McMullen is experienced in business law and currently works as a consultant to technology companies. He contends Sorrell has pursued an "activist," partisan agenda and wants to devote more resources to combating drug-related crime.

Also on the ballot: Ed Stanak, Progressive; Rosemarie Jackowski, Liberty Union.

In the only other statewide race, Secretary of State James Condos is listed as a Democrat, Republican and Progressive. His sole opponent is Mary Alice Herbert, a Putney resident and Liberty Union candidate.

At the legislative level, there are few local races.

-- Windham County state Senate (two seats available):

The ballot includes incumbent Democrats Peter Galbraith of Townshend and Jeanette White of Putney. With two nominations available, Democrat Mary Cain of Brattleboro lost in the primary and is not on Tuesday's ballot, though she has campaigned for write-in votes.

Also on the ballot: Aaron Diamondstone, a Liberty Union candidate from Marlboro.

-- Windham-Bennington-Windsor state House (one seat available): Independents Emmett Dunbar (emmettforhouse.org) and Tim Goodwin (www.goodwinforhouse.com) both are making their first run for state office.

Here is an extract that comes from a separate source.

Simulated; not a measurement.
{"film": "amorphous In–Zn oxide (In:Zn = 2:1)", "defect": "an oxygen vacancy", "series": "Oxygen vacancies in amorphous In–Zn oxide (In:Zn = 2:1), from site to site", "method": "Plane-wave PAW DFT in our DFT code, at the one k-point (¼, ¼, ¼) and at the film's own fixed lattice. r²SCAN found the structures, with the middle of a smooth cutoff at 330 eV in the searches and then at 540 eV. HSE06, DD-PBE0 and HISS are single points at those structures, at 510 eV. DD-PBE0 has 1/ε∞ = 0.246 of exact exchange, by the film's calculated ε∞, and HISS is a double range-separated hybrid. An even number of electrons was relaxed without spin, and then tested for a lower magnetic state in r²SCAN, but in the hybrids only at saddles with a narrow gap. \"HSE06, relaxed\" is no single point, but has each structure converged again in HSE06. At each charge DFT relaxed starting structures about the site, and for a full shell that stayed there a learned potential proposed more. The lowest form at the site was taken, which needn't be the lowest in the cell. Where hops were searched, it then settled, step by step, into any lower minimum that it reaches, with its electrons kept, over less than 0.2 eV or before any hop, and values are for the settled form unless they say otherwise. A vacancy lies at that O site of the perfect film which is left over when all O are matched to those by the least movement, so it can move while trapped electrons stay on some of the same metals. An ionised one often settles at another site, and its main level then includes that move. Annealing, which wasn't done, would let an ionised one find lower sites and the glass close up further about it, and so raise its levels. A hop moves an O or H by over 1.5 Å to another site, or changes what an H is bonded to. It keeps any trapped electrons all the way, and in r²SCAN has a barrier back of at least 0.15 eV. Its barrier is r²SCAN's highest saddle over the start, with no zero-point energy or correction for images. Where it has several, another may be higher in a hybrid or with its zero-point energy, and so slower. Its end may fall further. A single hop may be undone, so these aren't the activation energies of diffusion. Climbing-image nudged elastic bands (NEBs) ran towards the likeliest neighbouring minima. A saddle was sought at each hump, and any that converged was relaxed down both sides, until saddles, or NEBs with no hump, joined the two ends. The lowest hops found are given, with each sort of end in turn. Rates are from harmonic transition-state theory with quantum modes, times Skodje and Truhlar's tunnelling factor for a parabolic barrier. A prefactor is the rate over exp(−barrier/kT), so it includes the zero-point energy, which the barrier leaves out. Every method's rate has r²SCAN's prefactor, in which any other mode within 15 cm⁻¹ of zero counts as 15. The modes are the whole cell's, at the lower cutoff. Structures and charges are r²SCAN's. In, Ga and Zn count as bonded to O within 2.65, 2.35 and 2.5 Å, and to H within 2.45, 2.2 and 2.25. A bond to O is broken or made if it passes that by 0.15 Å on both sides. Coordinates are in Å from the O, the vacant site, the H or the middle of two H.", "film's_making": "The film is modelled by 8 cubic, periodic and stoichiometric cells of 168 atoms, with no surface and no hydrogen of their own. A learned potential cooled each from a melt, at 30 K/ps from 1,900 to 700 K, at no pressure. Most compositions were cooled more slowly, but those like this one then tend to crystallise. r²SCAN relaxed the cells to zero pressure, though a cube keeps a shear stress of about 1 GPa, and aged them: it put a vacancy (neutral, and +2) or a proton at each O, or a hydride beside each metal atom, relaxed, undid that and relaxed again, and kept any form that was over 0.04 eV lower with no O–O or metal–metal bond. A wider search can still find lower ones. A sputtered or ALD film isn't made so, and its structure may differ.", "known_errors": "At 34 sites r²SCAN's search was repeated with twice the effort and another seed. Of their 50 lowest barriers, 37 stayed within 0.05 eV. The rest moved by a median of 24%, and three several-fold, mostly as the defect began in another form. At the full cutoff and with opposite finite differences, 12 hops' r²SCAN prefactors moved by 0.08 of a decade (root mean square; 20%), but the harmonic approximation itself wasn't tested. Converged again in cells eight times as large, in r²SCAN at the lower cutoff, 61 barriers moved by 0.10 eV (root mean square; 12% of their mean), and most where the defect rearranges the film widely. Nine more had saddles whose filled level lay over r²SCAN's conduction edge or within 0.3 eV of it, and at least four of those ionised. Even with their electrons kept at the defect, the nine fell by 25% on average (17% in HSE06 at those structures), and two by over 75%. At the same structures, 31 r²SCAN barriers differed in VASP by 0.05 eV (root mean square; 6%). Against the RPA at the same structures, 36 barriers of defects with H were on average 12% lower in r²SCAN, and 7 to 8% in HSE06 and DD-PBE0, while HISS's scattered by 12%. For 24 of bare vacancies, the root mean square difference was 5% in HSE06 and DD-PBE0, 10% in r²SCAN and 14% in HISS.", "lab_check": "We found no measured barrier or rate that is known to be this defect's, so these values are unchecked. Models of films' anneals and transistors' drift that were built on like calculations have missed their tests against measurements.", "cell": {"atoms": "In48 Zn24 O96", "side_Å": 13.01, "film's_density_g/cm³": 6.48}, "site": "cell 7, site 121 (In2Zn), an O that was chosen at random, apart from its cell's others", "charges": [{"charge": "+2", "start": {"vacant_O_site_in_the_perfect_film,_which_isn't_the_chosen_one": {"its_metals_(and_how_many_O_each_has)": "Zn at 1.90 Å (4 O), Zn at 2.06 Å (5 O), In at 2.19 Å (6 O), In at 2.34 Å (6 O)", "Bader_charge_e": -1.29, "electron's_potential_energy_over_the_mean_at_O_eV": 0.68}}, "search": "22 relaxations at neighbouring places, 37 NEBs and 38 saddles", "hops": [{"hop": "the vacancy moves", "saddles_on_the_way": 1, "film's_change": {"furthest_move": "O by 2.65 Å", "move_over_0.5_Å": "1 O and 2 Zn", "bonds_broken": "3 In–O", "bonds_made": "2 In–O and 2 Zn–O"}, "saddle": {"its_unstable_mode_moves_most": "O", "moving_O's_metals": "Zn at 1.90 Å (4 O), Zn at 2.01 Å (4 O), In at 2.61 Å (6 O)", "atoms_within_3.5_Å_of_the_moving_O_xyz": "O 0.00 0.00 0.00; Zn -1.17 0.85 1.24; Zn -1.22 -1.13 -1.13; In 1.85 -1.74 -0.61; O 0.46 -1.56 -2.18; In 1.90 1.94 -0.38; O 2.58 0.21 -1.23; O -1.57 -2.70 0.16; O 0.70 2.14 -2.24; O -2.94 -0.18 1.24; In 1.17 0.24 -3.02; O -0.44 1.72 2.76; O -2.17 2.61 0.43", "imaginary_wavenumber_cm⁻¹": 56}, "end": {"metals_about_the_emptied_site": "In3Zn"}, "end_over_the_start_eV": {"r²SCAN": 0.56, "HSE06": 0.55, "DD-PBE0": 0.55, "HISS": 0.57, "HSE06, relaxed": 0.54}, "barrier_eV": {"r²SCAN": 0.88, "HSE06": 0.98, "DD-PBE0": 0.97, "HISS": 1.1, "HSE06, relaxed": 0.96}, "barrier's_range_across_methods": {"eV": 0.22, "percent_of_their_mean": 23}, "zero-point_change_eV": -0.03, "rates": {"100 °C": {"prefactor_THz": 49.0, "log10_of_the_rate_per_second": {"r²SCAN": 1.8, "HSE06": 0.5, "DD-PBE0": 0.5, "HISS": -1.2, "HSE06, relaxed": 0.8}, "range_in_decades": 3.0}, "250 °C": {"prefactor_THz": 45.0, "log10_of_the_rate_per_second": {"r²SCAN": 5.2, "HSE06": 4.2, "DD-PBE0": 4.3, "HISS": 3.1, "HSE06, relaxed": 4.4}, "range_in_decades": 2.1}, "400 °C": {"prefactor_THz": 43.0, "log10_of_the_rate_per_second": {"r²SCAN": 7.1, "HSE06": 6.3, "DD-PBE0": 6.3, "HISS": 5.4, "HSE06, relaxed": 6.5}, "range_in_decades": 1.7}}}, {"hop": "the vacancy moves", "saddles_on_the_way": 4, "film's_change": {"furthest_move": "O by 2.24 Å", "move_over_0.5_Å": "8 O and 2 In", "bonds_broken": "4 In–O and 4 Zn–O", "bonds_made": "5 In–O and 4 Zn–O"}, "saddle": {"its_unstable_mode_moves_most": "O", "moving_O's_metals": "In at 2.06 Å (6 O), In at 2.10 Å (5 O), Zn at 2.33 Å (5 O)", "atoms_within_3.5_Å_of_the_moving_O_xyz": "O 0.00 0.00 0.00; In -0.78 0.10 -1.91; In 0.57 0.09 2.02; Zn -0.47 -2.25 0.38; O 0.82 -1.92 1.78; O -1.66 -1.79 -1.28; O 1.12 -1.23 -2.39; O 1.28 2.04 1.90; In 2.66 -0.15 -1.58; O -2.67 1.17 -1.40; In -2.82 -0.34 1.64; O -1.39 0.50 2.96", "imaginary_wavenumber_cm⁻¹": 130}, "end": {"metals_about_the_emptied_site": "In3"}, "end_over_the_start_eV": {"r²SCAN": 0.3, "HSE06": 0.49, "DD-PBE0": 0.48, "HISS": 0.66}, "barrier_eV": {"r²SCAN": 0.94, "HSE06": 1.08, "DD-PBE0": 1.07, "HISS": 1.23, "HSE06, relaxed": 1.06}, "barrier's_range_across_methods": {"eV": 0.29, "percent_of_their_mean": 27}, "zero-point_change_eV": -0.07, "rates": {"100 °C": {"prefactor_THz": 670.0, "log10_of_the_rate_per_second": {"r²SCAN": 2.1, "HSE06": 0.3, "DD-PBE0": 0.3, "HISS": -1.8, "HSE06, relaxed": 0.4}, "range_in_decades": 3.9}, "250 °C": {"prefactor_THz": 540.0, "log10_of_the_rate_per_second": {"r²SCAN": 5.7, "HSE06": 4.4, "DD-PBE0": 4.4, "HISS": 2.9, "HSE06, relaxed": 4.5}, "range_in_decades": 2.8}, "400 °C": {"prefactor_THz": 490.0, "log10_of_the_rate_per_second": {"r²SCAN": 7.7, "HSE06": 6.6, "DD-PBE0": 6.7, "HISS": 5.5, "HSE06, relaxed": 6.7}, "range_in_decades": 2.2}}, "notes": ["At the end, relaxing in HSE06 led to another structure, with a move of 0.9 Å, so that has no value."]}, {"hop": "the vacancy moves", "saddles_on_the_way": 1, "film's_change": {"furthest_move": "O by 2.12 Å", "move_over_0.5_Å": "1 O", "bonds_broken": "1 In–O and 1 Zn–O", "bonds_made": "2 Zn–O"}, "saddle": {"its_unstable_mode_moves_most": "O", "moving_O's_metals": "In at 2.10 Å (4 O), In at 2.14 Å (5 O), Zn at 2.38 Å (5 O)", "atoms_within_3.5_Å_of_the_moving_O_xyz": "O 0.00 0.00 0.00; In -1.67 0.26 1.25; In 0.79 1.95 0.35; Zn 0.07 -2.37 -0.19; O -1.66 -1.91 -0.95; O -0.68 1.94 1.88; Zn 0.78 -0.81 2.65; O 2.47 1.24 -0.86; In -1.16 -0.72 -2.56; O -1.12 -1.25 2.68; O 2.03 -2.42 -0.70; In 2.78 -0.69 -1.61; O 0.96 -1.44 -2.88; Zn -1.66 2.54 -1.49", "imaginary_wavenumber_cm⁻¹": 144}, "end": {"metals_about_the_emptied_site": "In3Zn"}, "end_over_the_start_eV": {"r²SCAN": 0.86, "HSE06": 0.77, "DD-PBE0": 0.77, "HISS": 0.76, "HSE06, relaxed": 0.77}, "barrier_eV": {"r²SCAN": 1.29, "HSE06": 1.26, "DD-PBE0": 1.26, "HISS": 1.34, "HSE06, relaxed": 1.26}, "barrier's_range_across_methods": {"eV": 0.08, "percent_of_their_mean": 6}, "zero-point_change_eV": -0.02, "rates": {"100 °C": {"prefactor_THz": 36.0, "log10_of_the_rate_per_second": {"r²SCAN": -3.9, "HSE06": -3.4, "DD-PBE0": -3.5, "HISS": -4.5, "HSE06, relaxed": -3.4}, "range_in_decades": 1.1}, "250 °C": {"prefactor_THz": 35.0, "log10_of_the_rate_per_second": {"r²SCAN": 1.1, "HSE06": 1.4, "DD-PBE0": 1.4, "HISS": 0.7, "HSE06, relaxed": 1.5}, "range_in_decades": 0.8}, "400 °C": {"prefactor_THz": 35.0, "log10_of_the_rate_per_second": {"r²SCAN": 3.9, "HSE06": 4.1, "DD-PBE0": 4.1, "HISS": 3.5, "HSE06, relaxed": 4.1}, "range_in_decades": 0.6}}}]}, {"charge": "0", "start": {"vacant_O_site_in_the_perfect_film": {"its_metals_(and_how_many_O_each_has)": "Zn at 1.90 Å (4 O), In at 2.05 Å (5 O), In at 2.08 Å (5 O)", "Bader_charge_e": -1.27, "electron's_potential_energy_over_the_mean_at_O_eV": 0.05}, "trapped_electrons": {"of_the_highest_filled_level": "In with 4 O has 22% (and gains 0.69 e), In with 4 O has 13% (and gains 0.42 e)", "closest_of_those_metals": "In–In at 2.94 Å, against 3.76 in the perfect film"}}, "search": "13 relaxations at neighbouring places, 11 NEBs and 12 saddles", "ionising": "It can give electrons to the conduction band. In r²SCAN the lowest such way found has its top 0.86 eV over the start. That is only an upper bound, and has no rate, since the band lies well over its true edge at this k-point.", "hops": "None with a converged saddle and its electrons trapped all the way was found within about 3.5 eV, which doesn't show that there is none."}], "note_on_the_runs": "A run of rough relaxations has up to four, with the time of all and the steps of the longest.", "run_times": ["rough r²SCAN relaxations of a search, in our DFT code, 7 runs (167 atoms): 62 to 572 s each on 4 vCPUs (AMD EPYC).", "rough r²SCAN bands, with their saddles and descents, in our DFT code, 48 runs (167 atoms): 124 to 1,313 s each on 8 vCPUs (AMD EPYC).", "rough r²SCAN relaxations of a search, in our DFT code, 3 runs (167 atoms): 204 to 237 s each on 8 vCPUs (AMD EPYC).", "r²SCAN saddle search and single point, in our DFT code, 4 runs (167 atoms): 246 to 380 s each on 8 vCPUs (AMD EPYC, Intel Xeon).", "single points in HSE06, DD-PBE0, HISS, with the search for lower states, in our DFT code, 5 runs (167 atoms): 38 to 67 s each on one H200.", "HSE06 saddle search and single point, in our DFT code, 2 runs (167 atoms): 26 to 32 s each on one H200.", "r²SCAN relaxation and single point, in our DFT code, 3 runs (167 atoms): 192 to 255 s each on 8 vCPUs (AMD EPYC).", "HSE06 relaxation and single point, in our DFT code, 2 runs (167 atoms): 19 to 24 s each on one H200.", "the whole cell's rough r²SCAN force constants, by finite differences, in our DFT code, 3 runs (167 atoms): 178 to 207 s each on one H200.", "the whole cell's rough r²SCAN force constants, by finite differences, in our DFT code (167 atoms): 201 s on one H100.", "single points in HSE06, DD-PBE0, HISS, with the search for lower states, in our DFT code (167 atoms): 45 s on one H100.", "HSE06 saddle search and single point, in our DFT code (167 atoms): 31 s on one H100.", "HSE06 relaxation and single point, in our DFT code (167 atoms): 26 s on one H100."]}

The district covers the towns of Jamaica, Londonderry, Stratton, Weston and Winhall. Republican state Rep. Oliver Olsen of Jamaica did not seek another term.

Dunbar is a South Londonderry farmer and educator whose concerns include education funding and taxes. He said tax breaks and increased broadband access could help boost the district's population.

Goodwin, of Weston, is a retired federal employee and certified public accountant. He has served on school boards and lists preservation of local school choice among his priorities along with economic development.

Aside from two Liberty Union candidates, there is no opposition for any other Windham County state House seat:

-- Windham 1 (Vernon and Guilford, one seat): Republican state Rep. Mike Hebert is unopposed.

-- Windham 2-1 (portion of Brattleboro, one seat): Democratic state Rep. Valerie Stuart is unopposed.

-- Windham 2-2 (portion of Brattleboro, one seat): Democratic state Rep. Mollie Burke is unopposed.

-- Windham 2-3 (portion of Brattleboro, one seat): Democrat Tristan Toleno defeated Kate O'Connor in the primary and is opposed by Liberty Union candidate Ian Diamondstone.

-- Windham 3 (Athens, Brookline, Grafton, Rockingham, Windham and part of Westminster; two seats): Democratic state Reps. Carolyn Partridge and Matthew Trieber are unopposed, having defeated Chris Moore in the primary.

-- Windham 4 (Dummerston, Putney and part of Westminster; two seats): Democratic state Reps. David Deen and Mike Mrowicki are opposed by Liberty Union candidate Owen Diamondstone.

-- Windham 5 (Marlboro, Newfane and Townshend; one seat): Democratic state Rep. Richard Marek is unopposed.

-- Windham 6 (Halifax, Wilmington and part of Whitingham; one seat): Democratic state Rep. Ann Manwaring is unopposed.

-- Windham-Bennington (Dover, Readsboro, Searsburg, Somerset, Stamford, Wardsboro and part of Whitingham; one seat): Democratic state Rep. John Moran is unopposed.